Managing the information lifecycle
Information has a lifecycle and it needs to be managed: stored, exchanged, enhanced and transformed. It can be unleashed via business applications to drive information-led transformations, but needs to be properly architected with modelling, simulations, insights and learning. And where information and global processes meet, compliance and risk management strategies play a pivotal role.
So, how do organisations turn rapidly accelerating disruption into exponential opportunities and sustained business value? The answer is optimised information.
Leveraging information
Information provides a competitive lift that comes from using it to its full potential. This differentiation is what happens when a business transforms the way it manages, leverages, and applies information. Today, this information edge happens in the cloud: a new digital fabric, underpinning every business and empowering organisational intelligence, connectedness, and responsibility. How is this possible?

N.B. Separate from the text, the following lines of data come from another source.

optB88-vdW predicts that orthorhombic CuBiZrS4 (copper bismuth zirconium sulfide) (Imma) has a calculated smallest valence-to-conduction band gap at the same k-point of 0.450 eV.
HSEsol predicts that monoclinic Li3Tl2Br5 (lithium thallium bromide) (C2/m) has a calculated band gap of 3.76 eV.
HSE06 gives cubic WRu2Zn intermetallic (Fm-3m) (at 2.5 GPa) a calculated band gap of 0.00 eV.
HSE06 predicts that ZrPd2Sn (P63/mmc) has a volume per atom of 18.4 Å³ per atom.
PBEsol gives cubic CoGaSn intermetallic (F-43m) (remark: without LO-TO splitting) a highest-frequency Γ mode without LO–TO splitting of 211 cm⁻¹.
rVV10 gives trigonal WMoSe3Te (P3m1) a volume per atom of 22.6 Å³ per atom.
PET-MAD-S 1.6 (machine-learned potential) gives orthorhombic SnGe3Si6 (Imm2) (+3% biaxial strain in the (100) plane, other dimensions held) (remark: without LO-TO splitting) a highest-frequency Γ mode without LO–TO splitting of 454 cm⁻¹.
PBEsol predicts that orthorhombic Cs2K2TiTe4 (cesium potassium titanium telluride) (C222) has a calculated band gap of 1.58 eV.
rVV10 gives tetragonal CHN (remark: without LO-TO splitting) a highest-frequency Γ mode without LO–TO splitting of 3110 cm⁻¹.
PBEsol predicts that monoclinic Mg2BeTe3 (magnesium beryllium telluride) (Cc) has an average electron effective mass of 0.37 m_e.
r2SCANh gives trigonal InGaAlN3 (indium gallium aluminum nitride) (P3m1) (at 10 GPa) a calculated smallest valence-to-conduction band gap at the same k-point of 2.038 eV.
SG4 gives tetragonal Cs2K2OAt2 (I4/mmm) (remark: doubtful) a harmonic average of the effective mass of holes over crystal directions of 2.369 m_e.
PBEsol+DMFT predicts that ZrTaV2Ge2 (P4mm) has a maximum long-time d-shell magnetic moment in the paramagnetic phase of 0.157 Bohr magnetons, a largest instantaneous d-shell magnetic moment of 1.827 Bohr magnetons and a ratio of the quasiparticle effective mass to the band mass of 1.131.
MACE-MPA-0 (machine-learned potential) predicts that cubic Ba2LaFeO6 (barium lanthanum iron oxide) (Fm-3m) (remark: not the ground state; without LO-TO splitting) has a highest-frequency Γ mode without LO–TO splitting of 556 cm⁻¹.
PET-OMAD-S (machine-learned potential) gives monoclinic MgSn2HgS4 (magnesium tin mercury sulfide) (P2/m) a formation energy of -0.60 eV atom⁻¹.
PBEsol predicts that monoclinic AgBS2 (P21) has a volume per atom of 17.8 Å³ per atom.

Intelligent organisations drive business processes with simplicity and security, by removing friction and generating crucial insights for better, faster decisions.
Connected organisations ensure customers, partners, talent and machines are linked at the core as well as at the edge via sophisticated trading grids.
Responsible organisations safeguard their information and use it to solve the next big problems – from climate and sustainability goals, to diversity and inclusion objectives, as well as governance and trust aims.
With this information-driven advantage, businesses are able to tackle exponential problems and to do so at speed. This will be critical in moving forward, as – with the correct partners and solutions – the future is not something to predict, but rather something to build.